Testing 123, Testing
This the first protoype of a media source curation that has no pretension to authority. Its the culmination of a personal project that has, at the very least, the objective to provide a demonstration of what is possible, how alternatives to dependence on algorithmic curation might still have some value and place, in an increasingly automated world. Systemic dependence and control relies on submission.
The underpinning technology is not significantly sophisticated. The software is open source and the hardware is second hand. (which means it could quite easily fail at any moment, so no guarantee of service is on offer. A later post will provide detail for those who might be interested.) The important point is that the creation and publication of internet media need not be relinquished to media monopolies.
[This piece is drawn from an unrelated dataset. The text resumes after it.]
I4/mmm Ba2ZnN2(001) on F-43m YPtSb(110) by ML-r2SCAN+rVV10 with HSE06 band edges -> valence band step from YPtSb to Ba₂ZnN₂ -1.0 eV
P-4m2 Ga₂AsP(100) [zincblende (110)] on a Pnnm RuP₂(101) substrate by ML-r2SCAN+rVV10 with HSE06 band edges -> valence band step from RuP₂ to Ga₂AsP -0.1 eV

The curation will take the form of email notification if you subscribe, but will be available publicly at https://gh3.100flowers.tech.
It is possible to have a linked Facebook page but its not quite ready for that.
Off Centre will be quite individual and idiosyncratic because it can be and because its not algorithmic.
It won't replace anything and consumption is voluntary.
European TU view on immigration to EU
The human crisis of economic refugees is not going away any time soon.
The Colonial view of Latinos in Hollywood
The debate on the ethics and morality of artificial gestation is only just starting. Science is getting ahead of legislation, but freedom from reproduction, Shulamith Firestone's theoretical prerequisite for women's liberation is getting closer.
Stay Calm and Liberal
A long time contributor to The Economist traces the history of liberal economics in the UK
We are all just small screws of a big machine
"Workers are not being replaced by algorithms and artificial intelligence. Instead, the management is being sort of augmented by these technologies," said Nick Srnicek, a Lecturer in Digital Economy at the King's College of London. For example, with the development of digital technologies, management can monitor workers who are not in a centralized space, he said.
"Technologies are increasing the pace for people who work with machines instead of the other way around, just like what happened during the Industrial Revolution in the 18th Century," he said. "The same thing is happening today. Humans just have little autonomy over that."
Whilst this article unsurprisingly focuses on China, similar practices are evident in the US (most egregiously by Amazon).